Visualising shallow neural nets

neural nets
Visualising how shallow neural nets can approximate any function
Published

2024-06-04

I was on a bit of a roll writing these little articles frequently, but it has been a while since the last one. I’m writing this one at least partly with a very small baby resting on me, so maybe it’s something to do with that.

In any case, I’ve recently got a job which is more data focussed, so either I’ll write a lot more of these as I learn lots of new things, or I’ll have no time to write any more. The job will involve quite a bit of deep learning. I think most of the actual interacting with neural nets will be at a high level, but I’m working through Simon Prince’s (so far) excellent Understanding Deep Learning to get a better grasp of how they work under the hood. It has excellent text and figures to help build understanding. Even better, it has notebooks to work through. The notebooks are great for getting you to write some code, but I thought I could add some interactivity to the examples. Some of the explanations here will be quite brief; I’m not trying to duplicate the information in the book.

Neuron Activation

ReLU

Here we start with the very basics. The Rectified Linear Unit (ReLU) function is a common activation function used in deep learning. It’s simple to understand: if a value is negative, return zero. Otherwise, return the value.

Code
function relu(preactivation) {
  return preactivation < 0 ? 0 : preactivation
}

Activation function

An artificial neural net applies an activation function like ReLU to the output of a linear function.

Code
function linearfunc(x, slope, intercept) {
  return intercept + slope * x
}
Code
function activation(x, pre, act) {
  let pre_val = pre(x)
  return {x: x, pre: pre_val, act: act(pre_val)}
}

Here, we apply ReLU to a neuron. Play around with the sliders to get a feel for how changing the slope and y-intercept of the linear function changes the output of the neuron after applying the activation function.

Code
test_vis = {
  const test_x = Array.from({length: 80}, (x,i) => i/4);
  
  return test_x.map((x) => activation(x, (d) => linearfunc(d, test_slope, test_offset), relu))
}
Code
viewof test_slope = Inputs.range([-2, 2], {value: 0, step: 0.1, label: "Slope"})
Code
viewof test_offset = Inputs.range([-5, 5], {value: 0, step: 0.5, label: "y-intercept"})
Code
Plot.plot({
  color: {legend: true},
  marks: [
    Plot.line(test_vis, {x: "x", y: "pre", stroke: () => "preactivation"}),
    Plot.line(test_vis, {x: "x", y: "act", stroke: () => "activation"})
  ],
  x: {type: "linear"},
y: {type: "linear", domain: [-10, 10]}
})

Universal approximation

So how does a neural network use these activation functions? The answer is that they can be combined to approximate any function. For an example, let’s see how three neurons can approximate a section of a sine function.

• • • • •

■ **Problem**:
In the article on visualising shallow neural nets, what does the ReLU function return when a value is negative?

■ **Provided records**:
• • • • •

Calculated properties

crystal; space group; system; theory; remark; result
CdVO₃; Pnma; (100)-oriented surface, 21.4 Å slab; r²SCAN+D3(BJ); -; surface energy σ 0.97 J m⁻²
Pd₅CuGa₆; Cmmm; (010)-oriented surface, 6.5 Å slab; HISS; doubtful: it includes the strain energy of another functional's geometry; surface energy σ 0.97 J m⁻²
Sc₂SbTe; P6₃/mmc; -; PET-OMat-S (machine-learned potential); -; lowest Γ-point phonon frequency excluding acoustic modes (imaginary reported as negative) 69.41 cm-1
ilmenite-type ZnSnO₃; R3̄; (101̄1)-oriented surface, 13.1 Å slab; r²SCAN; -; electron affinity 5.20 eV
CsCl-type RhIn; -; Sn dopant on a Rh site (Sn_Rh), 1-in-16 replacement; r²SCAN; -; ΔE_sub 3.21 eV
TaPt; Pmma; (100)-oriented surface, 16.1 Å slab; v2-sregTM; -; WF 4.91 eV
HfFeGe; I4/mmm; -; r²SCAN; -; "electronic DOS in a window of about ±0.2 eV centered on the Fermi energy 0.450 states/eV per atom; spin polarization near the Fermi level -4.34 %; largest local spin magnetic moment μ_spin 2.746 Bohr magnetons"
Sr₂AgCu₃P₄; C222; Ni dopant on a Cu site (Ni_Cu) (5-fold site), 1-in-9 replacement; GGA-PBEsol; -; electronic DOS in a window of about ±0.4 eV centered on the Fermi energy 0.343 states/eV per atom
K₄CdP₂; R3̄m; -; r²SCAN; -; "arithmetic mean of the Voigt and Reuss shear moduli 8.84 GPa; VRH-averaged elastic modulus E 22.77 GPa; stiffness matrix element C11 31.73 GPa; stiffness matrix element C12 10.80 GPa; stiffness matrix element C13 8.32 GPa; stiffness matrix element C33 43.62 GPa"
TaMo; P4mm; neutral N at an interstitial site (Nᵢ), 24-atom cell, Ta-rich growth conditions; r²SCAN+SOC; doubtful: it includes the strain energy of another functional's geometry; defect formation enthalpy ΔHf -2.04 eV
CsLuTe₂; P6₃/mmc; -; HSE; -; mean atomic volume 38.4 Å3/atom
CaYSeS; R3m; -; MACE-MPA-0 (machine-learned potential); -; "stiffness matrix element C44 56.72 GPa; Poisson's ratio νH in the Hill approximation 0.233; polycrystalline longitudinal elastic wave velocity vl 5.388 km s⁻¹; aggregate shear-wave velocity VS 3.180 km s⁻¹; Debye temperature ΘD from the average sound velocity 366.2 K"
Li₂YO₆I; R3̄; (112̄0)-oriented surface, 5.1 Å slab; HISS; doubtful: it includes the strain energy of another functional's geometry; surface energy σ 1.43 J m⁻²
Ti2As; -; (001) film, about 14 Å thick, with Nb for the outermost Ti; r²SCAN; -; electronic DOS in a window of about ±0.2 eV centered on the Fermi energy 0.565 states/eV per atom
Rh4Ni3Ge; I4/mmm; (100) surface, 7.6 Å film; r²SCAN; -; calculated energy gap 0.00 eV
Mg₃RhAl₃Si₂; P6̄2m; -; PET-MAD-S 1.6 (machine-learned potential); -; "stiffness matrix element C44 55.39 GPa; Poisson's ratio νH in the Hill approximation 0.277; polycrystalline longitudinal elastic wave velocity vl 6.471 km s⁻¹; aggregate shear-wave velocity VS 3.595 km s⁻¹; Debye temperature ΘD from the average sound velocity 464.8 K"
CsCaI₃; R3̄c; neutral native I interstitial (Iᵢ), simulation box of 30 atoms; DD-r²SCANH; doubtful: the cell, or its vacuum, may be too small for this result; "calculated largest eigenvalue gap in the neighborhood of the Fermi level 3.099 eV; calculated gap between the highest occupied and lowest unoccupied levels 2.474 eV; largest local spin magnetic moment μ_spin 0.411 Bohr magnetons"
Nb₆Mo; C2/m; -; DFT-LDA; -; electronic DOS in a window of about ±0.2 eV centered on the Fermi energy 1.249 states/eV per atom
Pd₆ZnIn₅; C2/m; (010)-oriented surface, 6.8 Å slab; BEEF-vdW; doubtful: it includes the strain energy of another functional's geometry; surface energy σ 0.70 J m⁻²
Mg2Pd3Sb; -; (11-20) film, about 9 Å thick (on the ordered crystal's own axes), with Li for the outermost Mg; GGA-PBEsol; -; "⟨dNN⟩ 2.643 Å; separation of the outermost nuclei along the surface normal 6.952 Å; separation between a replacement atom and the closest atom in the rest of the thin film 2.741 Å"
ZnAl₄O₇; C2/c; neutral missing O atom (V_O) (site 1 of 4), 48-site supercell, all Δμ = 0 relative to the elemental phases; r²SCAN; -; defect formation enthalpy ΔHf 6.81 eV
Pt₅Ge; C2/m; -; r²SCAN; -; "lattice parameter a 5.573 Å; b 7.634 Å; unit-cell parameter c 8.697 Å; density 18.93 g/cm3; ⟨dNN⟩ 2.536 Å; β (conventional cell) 96.23 deg"
Ga₃Al₂NP₄; Cm; Sb dopant on a P site (Sb_P) (site 1 of 4), 1-in-12 replacement; DD-r²SCANH; -; "calculated largest eigenvalue gap in the neighborhood of the Fermi level 1.572 eV; calculated gap between the highest occupied and lowest unoccupied levels 1.572 eV"
MgNi4P2; P42/mnm; Cd substituting for Mg, 1 in 4; SevenNet-0 (machine-learned potential); -; ΔE_sub 1.24 eV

• • • • •

■ **Answer for this exercise**:
Zero.